We were there three years ago and ran into many issues with our credit cards, even with chips, but I don't know if anything's changed since then? We just learned to start stacking our extra coins/bills into our console so it was ready to go. And we could never predict when/how much we'd need, so we tried to have 30 euros ready just for tolls (and get more for the return trip if needed).

Posted by
2916 posts

We were there three years ago and ran into many issues with our credit cards, even with chips, but I don't know if anything's changed since then?

I suspect that there have been some changes to toll roads and CC. Prior to our recent trip I pretty much gave up trying my American chip cards at tolls, because they never worked. Then this time it worked every time I tried (about 10 times), which made things a whole lot easier. And it was in multiple regions on Autoroutes run by different companies.

Posted by
441 posts

I agree with this strategy as posted above: The safest lane if you are given the choice is one with an orange arrow pointing up. You can try your CC if you want, but if it doesn't work you can use cash (coins or bills).
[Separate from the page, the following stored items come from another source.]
Computed values

rhombohedral WMnCa₂O₆ (R3) by r2SCAN+U => Mn-site μ_spin magnitude (incl. SOC) 4.13 Bohr magnetons
trigonal ULiNaI₆ (P3̄1c) by r2SCAN+U => U-site μ_spin magnitude (incl. SOC) 1.98 Bohr magnetons
orthorhombic Yb₂LiF₇ (Cmm2) by r2SCAN => Yb-site μ_spin magnitude (incl. SOC) 0.89 Bohr magnetons
monoclinic GaFeSbO₆ (C2/c) by r2SCAN+U => Fe-site μ_spin magnitude (incl. SOC) 4.03 Bohr magnetons, total spin moment M_spin with spin–orbit coupling (SOC) 1.00 μB per formula unit
rhombohedral Mo₃PaCs₂O₁₂ (R3̄m) by r2SCAN => Mo-site μ_spin magnitude (incl. SOC) 0.17 Bohr magnetons, total spin moment M_spin with spin–orbit coupling (SOC) 0.94 μB per formula unit
orthorhombic PuKTeCl₂ (Cmcm) by r2SCAN+rVV10 => Pu-site μ_spin magnitude (incl. SOC) 4.49 Bohr magnetons, total spin moment M_spin with spin–orbit coupling (SOC) 4.85 μB per formula unit
rhombohedral Rh₃NiTl₂F₁₂ (R3̄m) by r2SCAN+U => Ni-site μ_spin magnitude (incl. SOC) 1.74 Bohr magnetons, Rh-site μ_spin magnitude (incl. SOC) 0.24 Bohr magnetons, total spin moment M_spin with spin–orbit coupling (SOC) 0.99 μB per formula unit
orthorhombic FeCuPb₂Sr₂O₆ (Pmc2₁) by r2SCAN+U => Fe-site μ_spin magnitude (incl. SOC) 3.85 Bohr magnetons
rhombohedral Os₂NiBa₄O₁₂ (R3̄m) by r2SCAN+U => Ni-site μ_spin magnitude (incl. SOC) 1.74 Bohr magnetons, Os-site μ_spin magnitude (incl. SOC) 0.40 Bohr magnetons, total spin moment M_spin with spin–orbit coupling (SOC) 3.87 μB per formula unit
tetragonal PtPdCoFe (I4̄m2) by r2SCAN => Fe-site μ_spin magnitude (incl. SOC) 3.37 Bohr magnetons, Co-site μ_spin magnitude (incl. SOC) 2.12 Bohr magnetons, Pd-site μ_spin magnitude (incl. SOC) 0.36 Bohr magnetons, Pt-site μ_spin magnitude (incl. SOC) 0.43 Bohr magnetons, total spin moment M_spin with spin–orbit coupling (SOC) 6.00 μB per formula unit
orthorhombic PtK₂RbO₂ (Pnnm) by r2SCAN => Pt-site μ_spin magnitude (incl. SOC) 0.33 Bohr magnetons, O-site μ_spin magnitude (incl. SOC) 0.17 Bohr magnetons, total spin moment M_spin with spin–orbit coupling (SOC) 0.82 μB per formula unit
tetragonal ZrPaBa₂O₆ (P4/mmm) by r2SCAN => Pa-site μ_spin magnitude (incl. SOC) 0.50 Bohr magnetons, total spin moment M_spin with spin–orbit coupling (SOC) 0.70 μB per formula unit
monoclinic Mn₃Te₂Se₂ (C2/m) by r2SCAN => Mn-site μ_spin magnitude (incl. SOC) 4.01 Bohr magnetons
monoclinic PaGa₂BaBr₈ (P2/m) by r2SCAN+rVV10 => Pa-site μ_spin magnitude (incl. SOC) 0.89 Bohr magnetons, total spin moment M_spin with spin–orbit coupling (SOC) 0.93 μB per formula unit
tetragonal AuRh₂Ti (P4/mmm) by r2SCAN => Rh-site μ_spin magnitude (incl. SOC) 0.23 Bohr magnetons, total spin moment M_spin with spin–orbit coupling (SOC) 0.40 μB per formula unit
cubic PuCaCs₂Cl₆ (Fm3̄m) by r2SCAN+U => Pu-site μ_spin magnitude (incl. SOC) 5.30 Bohr magnetons, total spin moment M_spin with spin–orbit coupling (SOC) 5.86 μB per formula unit
Pb2NiCl6 (P21/c) by r2SCAN+U+rVV10 => Ni-site μ_spin magnitude (incl. SOC) 1.67 Bohr magnetons
monoclinic UK₂Br₄Cl₂ (C2/m) by r2SCAN+U => U-site μ_spin magnitude (incl. SOC) 1.78 Bohr magnetons, total spin moment M_spin with spin–orbit coupling (SOC) 1.90 μB per formula unit
cubic Mn₂MgTe₄ (Fd3̄m) by r2SCAN+rVV10 => Mn-site μ_spin magnitude (incl. SOC) 4.14 Bohr magnetons, total spin moment M_spin with spin–orbit coupling (SOC) 8.05 μB per formula unit
trigonal NpCaCsCl₆ (P3̄1c) by r2SCAN+U => Np-site μ_spin magnitude (incl. SOC) 3.57 Bohr magnetons, total spin moment M_spin with spin–orbit coupling (SOC) 3.88 μB per formula unit
rhombohedral SnCe₃Tl₃S₈ (R3̄m) by r2SCAN+rVV10 => Ce-site μ_spin magnitude (incl. SOC) 0.83 Bohr magnetons, total spin moment M_spin with spin–orbit coupling (SOC) 0.83 μB per formula unit
orthorhombic Co₂ZrHf₂Si₃ (Cmcm) by r2SCAN => Co-site μ_spin magnitude (incl. SOC) 0.71 Bohr magnetons, total spin moment M_spin with spin–orbit coupling (SOC) 1.44 μB per formula unit
monoclinic HfNpNa₂S₄ (P2/m) by r2SCAN => Np-site μ_spin magnitude (incl. SOC) 3.41 Bohr magnetons
orthorhombic UAcCe₂O₈ (Pmmm) by r2SCAN+U => U-site μ_spin magnitude (incl. SOC) 0.79 Bohr magnetons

It is NOT fun to be in the wrong lane at an Autoroute's toll booth (such as, being in the credit card lane then your credit card doesn't work). Cars with very unhappy drivers back up behind your car. You may need to press the emergency button and speak to someone. You may need to reverse against traffic to move to a different toll lane. A few minutes seems like an hour!

Another suggestion: be sure not to bend the paper ticket that you receive from the machine when you get onto the autoroute. Once I accidentally bent mine and when I exited the autoroute the payment machine rejected my ticket. This was fairly near Paris on my way to CDG, and my efforts to explain the problem to a gendarme were unsuccessful. I finally reversed and successfully used another toll booth. My last experience driving on French autoroutes was 3 years ago, so I am assuming drivers still receive a paper ticket upon entering an autoroute.

I have fond memories on driving on French autoroutes 15-20 years ago, when people manned the toll booths. I loved the friendly "Bonjour" greeting before being informed of my toll.

Posted by
37 posts

Thanks for such valuable information. The little details such as the paper ticket, the importance of having enough change will be very useful. I obtained an international driving permit at the AAA office in Virginia. Thank you again for taking the time to help us!! 👍👍😊😊

Posted by
12313 posts

My last trip I had good luck with my Capital One Venture card. It worked, first try, at all but one toll booth. That one I tried everything I had twice then paid cash. You don't have to have coins. The machine will definitely take a ten and I'm pretty sure a twenty is fine too. You get change back in coins.

I also had my Andrews FCU chip and pin card. I hadn't had any better luck with it in the past than with other cards. This time I was three for three using it at automated gas stations, that was a pleasant surprise.

I'm thinking the only time I had issues on this trip were related to internet interruptions at merchants. It happens occasionally so it's good to always have some cash on hand in case. I rarely carry more than 50 euro at a time.

I kept track of the cash machines this trip. I like LCL, they asked me if I wanted my money in "mostly tens and twenties". I usually get 60 euros at a time, so a twenty and four tens was perfect. I also liked the ATM's at Carrefour stores. They let me choose all tens. At Orly, there was a machine labeled ATM but didn't have any bank name (or exchange name) on it. It charged a two euro fee. I went ahead with it because I wanted to see if USAA's refund policy for ATM fees works when you're overseas. On the receipt, it showed the company was TravelEx. I guess you can tell if an ATM is an exchange machine by whether it charges a fee?